Coverage of New Mexico's repeal of the death penalty continues not only with news stories but also with editorials, op-eds, and letters to the editor around the country. Here's one that emphasizes the victim's perspective, from MVFHR board member Walt Everett in the March 22 Pennsylvania Daily Item:
On March 18, Gov. Bill Richardson, of New Mexico, signed into law a bill that abolishes the death penalty in that state. Importantly, the repeal package, which includes other bills currently working their way through the New Mexico Legislature, places emphasis where it belongs: on murder victims' families.
When my 24-year-old son, Scott, was murdered in 1987, I was devastated. Losing a loved one to murder tears apart the lives of victims' family members. There are no easy answers. But I know that government policy must be redirected to programs that help those victims' family members heal.
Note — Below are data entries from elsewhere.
Calculated properties

| Crystal | Symmetry | System | observed | Theory | Remark | Result |
|---|---|---|---|---|---|---|
| CH3F | #14 | - | - | rVV10 | - | electron effective mass m* 1.07 m_e |
| C10H16N2O8Pd | #1 | at 0.5 gigapascals | - | evGW0@PBEsol | - | calculated min. direct gap 5.682 eV |
| Co4MoNbNi2 | #65 | lattice fixed to that of NbMoIr2Co4 | - | r2SCAN | - | calculated band-gap energy 0.00 eV |
| Al2In2P3Sb | #8 | - | - | HSE06 | - | formation energy -0.41 eV per atom |
| AlHfPt6 | #38 | - | - | OFR2 | doubtful: it includes the strain energy of another functional's geometry | formation energy -0.91 eV per atom |
| Ge2NbSi4Ta2 | #42 | - | - | PBEsol+DMFT | - | maximum long-time d-shell magnetic moment in the paramagnetic phase 0.041 Bohr magnetons; max. d-shell μ_inst 1.719 Bohr magnetons; ratio of the quasiparticle effective mass to the band mass 1.020 |
| C10H2F4O2Te | P-1 | - | - | LDA | doubtful: it includes the strain energy of another functional's geometry | formation energy -0.43 eV per atom |
| Hg3S2Se2Zn | #42 | - | - | PBEsol | - | average volume per atom 25.4 Å³ per atom |
| Fr2I3K | #164 | P3m1-type order, 17% pairs of dissimilar atoms | - | PBEsol | - | average volume per atom 53.2 Å³ per atom |
| BrI2PbTl | #47 | at 1.5 gigapascals | - | r2SCAN | - | maximum first-shell bond length around bromine 2.823 Å; ΔV/V_0 -7.195 % |
| Mn2O5Sr3 | #71 | - | - | PBEsol+DMFT | - | maximum long-time d-shell magnetic moment in the paramagnetic phase 4.586 Bohr magnetons; max. d-shell μ_inst 4.634 Bohr magnetons |
| BrOY | #129 | lattice fixed to that of SbOBr | - | LDA | - | harmonic mean of the directional hole effective masses 0.781 m_e |
| TaNbCo2Si4 | P-4m2 | - | - | SCAN+rVV10 | doubtful: it includes the strain energy of another functional's geometry | formation energy -0.22 eV per atom |
| Cu12Ga3Ir | #123 | - | - | SevenNet-0 (machine-learned potential) | - | incompressibility 123 GPa |
| Mg4ZnS5 | R3m | +1.5% uniaxial strain along [11-20], other dimensions held | - | AK13 | - | harmonic mean of the directional hole effective masses 0.909 m_e |
| In2Pt6SbSn | #187 | - | - | PBEsol | - | formation energy -0.31 eV per atom |
| Ge4HfTi5 | #83 | - | - | WC | - | calculated band-gap energy 0.00 eV |
| Ca2Au5Al2 | P4/mmm | - | - | r2SCAN | - | volumetric mass density 10.18 g cm⁻³; mean nearest-neighbour distance 2.719 Å; lattice parameter a 4.591 Å; lattice constant c 8.658 Å; mean first-shell distance ⟨R⟩ for the Au site 2.879 Å |
| MoO6TaTi | #163 | uniaxial strain ∥ [11-20]: -1.5% | - | PBEsol | - | maximum local spin moment 2.066 Bohr magnetons; ΔE vs. the undeformed cell 2.135 meV atom⁻¹; σ (uniaxial, tension positive) -3.891 GPa |
| Se5Te3VW3 | #156 | - | - | optB88-vdW | doubtful: it includes the strain energy of another functional's geometry | formation energy -0.23 eV per atom |
| AgSbTe2 | Amm2 | - | AgSbTe2 (Fm-3m): formation enthalpy -44.5 kJ/mol (298 K, EMF) | r2SCAN | - | formation energy 0.00 eV per atom |
| Co3FeMnNi3 | #66 | (001)-plane biaxial strain: +2%, cell clamped out of plane | - | HSE06 | - | calculated band-gap energy 0.00 eV |
| Bi2GeO5 | #36 | uniaxial strain ∥ [010]: -3.6% | - | r2SCAN | - | maximum first-shell bond length around oxygen 2.774 Å; average strain perpendicular to the loading direction 0.961 % |
| BiGaS2 | #166 | - | - | GAM | - | average volume per atom 27.0 Å³ per atom |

New Mexico's bill to repeal the death penalty and replace it with life without the possibility of parole is a major step in that direction. The additional measures being considered as adjuncts to this newly enacted legislation focus on enabling New Mexico to use the savings gained from ending the death penalty to provide support to children of murder victims, provide services and programs to murder victims' families, and create a murder victims' family services fund. Another measure requires employers to provide time off for family members to attend judicial proceedings.
Capital punishment is not a deterrent to murder. It is too costly and has insufficient protections against wrongful executions.
It is time for Pennsylvania to follow New Mexico's lead in providing restitution for victims' family members, as well as alternatives to the death penalty.